To maintain data integrity, additional rules are applied when synchronizing complex data types such as topologies. Relationship class processing may also add to the data that gets synchronized. Review the following topics to become familiar with synchronizing different types of data: Synchronizing topology and Synchronizing related data.
Metadata for the data you choose to replicate is copied during the replica creation process. However, changes to the metadata are not applied during replica synchronization.
- Data volume—When you synchronize, only changes made since the last synchronization are applied. ArcGIS Pro filters out any changes that have already been sent and acknowledged. Also, once a change has been sent, it is never returned to the original replica. In this way, data volumes are trimmed to just what is needed.
Plan the frequency at which you synchronize to correspond with the rate at which changes are applied to your data. If you do not synchronize frequently enough for the volume of changes, the process may be time consuming. It is also recommended that you synchronize during off-peak hours. In a disconnected environment, you should always use .zip files instead of uncompressed formats, such as XML files, when exporting data changes. Adopting a practice in which you regularly send acknowledgment messages is also recommended.

......

Task goal: From the text on replica synchronization, list the four practices advised in the paragraph that begins with "Plan the frequency at which you synchronize".

Stored data:
......

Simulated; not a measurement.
{"formula": "Li2AlF6", "space_group": "P4_2/mnm", "property": "relaxed structure and formation energy", "method": {"name": "r²SCAN", "program": "dft", "known_error": "On oxides and halides in our tests, it missed measured formation enthalpies by 0.07 eV per atom and volumes by 1% on average. Its competing phases and elements may have used any of our builds. Put on one zero, their energies agreed within 0.13 meV per atom in nine of ten, but about one magnetic run in fifty ended in another state."}, "notes": ["A learned potential took the relaxation's first steps, and DFT finished it. No distortion of lower symmetry was looked for, except any that an order of spins or orbitals brings, so the crystal may be unstable against one.", "The hull is built from a list of measured and predicted phases of these elements, in the same method. Most of those were relaxed by a learned potential and then loosely by DFT, which in a few left the potential's cell as it was.", "The states at the Fermi level are averaged over about 0.1 eV.", "A label such as F1 counts that element's sites, in the structure's order.", "The formation energy is relative to bcc Li, fcc Al and F₂ molecules.", "Our list of phases has no other structure of this formula, so none was compared.", "r²SCAN can give a metal moments that are too large, or that the real one lacks, and can choose the wrong order."], "caution": "Some of these results are doubtful; see the notes after them.", "values": {"formation_energy_eV_per_atom": -3.063, "energy_above_hull_meV_per_atom": 91, "cohesive_energy_eV_per_atom": 4.4, "band_gap_eV": 0.0, "states_at_fermi_level_per_eV_per_atom": 0.52, "unenhanced_sommerfeld_coefficient_mJ_per_K2_per_mol_of_atoms": 1.23, "density_g_per_cm3": 2.88, "volume_Å3_per_atom": 9.92, "magnetic_order": "ferromagnetic", "kind_of_order_is_decided_in_this_method": false, "net_moment_μB_per_formula_unit": 1.0, "dimensions_of_bonding": 3, "is_polar": false, "nearest_neighbours_Å": {"Al–F": 1.8, "Li–F": 1.97}, "neighbours": {"Li": "6 F (2 at 1.97, 2 at 2.01 and 2 at 2.03 Å) [LiF₆ octahedron, angles 75 to 98°]", "Al": "6 F at 1.80 Å [AlF₆ octahedron, angles 86 to 94°]", "F1": "1 Al at 1.80 Å and 2 Li at 2.01 Å", "F2": "1 Al at 1.80 Å and 2 Li at 1.97 and 2.03 Å"}, "shortest_distances_of_other_pairs_Å": {"Li–Li": 2.88, "Li–Al": 2.92}, "lowest_mixture_of_other_formulas": [{"formula": "Li3AlF6", "space_group": "C2/c", "share_of_atoms": 0.741, "formation_energy_eV_per_atom": -3.476, "structure_is_from": "the Materials Project"}, {"formula": "AlF3", "space_group": "R-3c", "share_of_atoms": 0.148, "formation_energy_eV_per_atom": -3.87, "structure_is_from": "the Materials Project"}, {"formula": "F2", "space_group": "C2/c", "share_of_atoms": 0.111, "formation_energy_eV_per_atom": -0.048, "structure_is_from": "the Materials Project"}], "energy_above_that_mixture_meV_per_atom": 91}, "structure": {"cell": {"a": 4.527, "c": 8.717}, "sites": [["Li", "4e", 0, 0, 0.335], ["Al", "2a", 0, 0, 0], ["F", "4f", 0.281, 0.281, 0], ["F", "8j", 0.3078, 0.3078, 0.3496]], "relaxed_in": "r²SCAN", "before_relaxation": {"source": "a calculated one from the Alexandria database", "space_group": "P4_2/mnm", "cell": {"a": 4.619, "c": 8.909}, "sites": [["Li", "4e", 0, 0, 0.3354], ["Al", "2a", 0, 0, 0], ["F", "4f", 0.2786, 0.2786, 0], ["F", "8j", 0.3095, 0.3095, 0.3509]]}}, "notes_on_the_results": {"notes": ["Through its 6 F, Li shares edges with 1 Li and 1 Al, and corners with 4 Li (Li–F–Li 124°) and 4 Al. Through its 6 F, Al shares edges with 2 Li, and corners with 8 Li.", "The magnetic order is undecided, since the lowest states are too close to rank with confidence.", "The crystal's carriers and moments are those of holes in its anions' p bands. A functional without exact exchange spreads such holes too far, and so can a hybrid on the same symmetric structure. A real crystal would probably trap them, on single anions or in bonds between two, and not be a magnetic metal."]}, "run_times": {"relaxation_and_ground_state": ["The learned potential PET-MAD, first guess at the structure, which DFT may not use (18 atoms): 14 s on 4 vCPUs (AMD EPYC).", "r²SCAN single point, 7 runs (18 atoms): from 6 s (100 k-points, light settings) to 32 s (100 k-points, spin-polarised, light settings) on 4 vCPUs (Intel Xeon), summing to 93 s.", "r²SCAN single point, 10 runs (spin-polarised): from 5 s (36 atoms, 64 k-points, light settings) to 29 s (36 atoms, 256 k-points) on 16 vCPUs, summing to 1.8 min.", "r²SCAN relaxation (18 atoms, 192 k-points, spin-polarised, 6 steps): 6 s on 16 vCPUs (AMD EPYC).", "r²SCAN single point with band energies, 2 runs (18 atoms, 512 k-points, spin-polarised): 9 s (bands at 126 k-points) and 11 s (bands at 3 k-points) on 16 vCPUs.", "Together these used 43 vCPU-minutes."]}}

......

Response to this task:
- Plan the frequency of synchronization to correspond with the rate at which changes are applied to your data.
- Synchronize during off-peak hours.
- In a disconnected environment, always use .zip files instead of uncompressed formats, such as XML files, when exporting data changes.
- Adopt a practice in which you regularly send acknowledgment messages.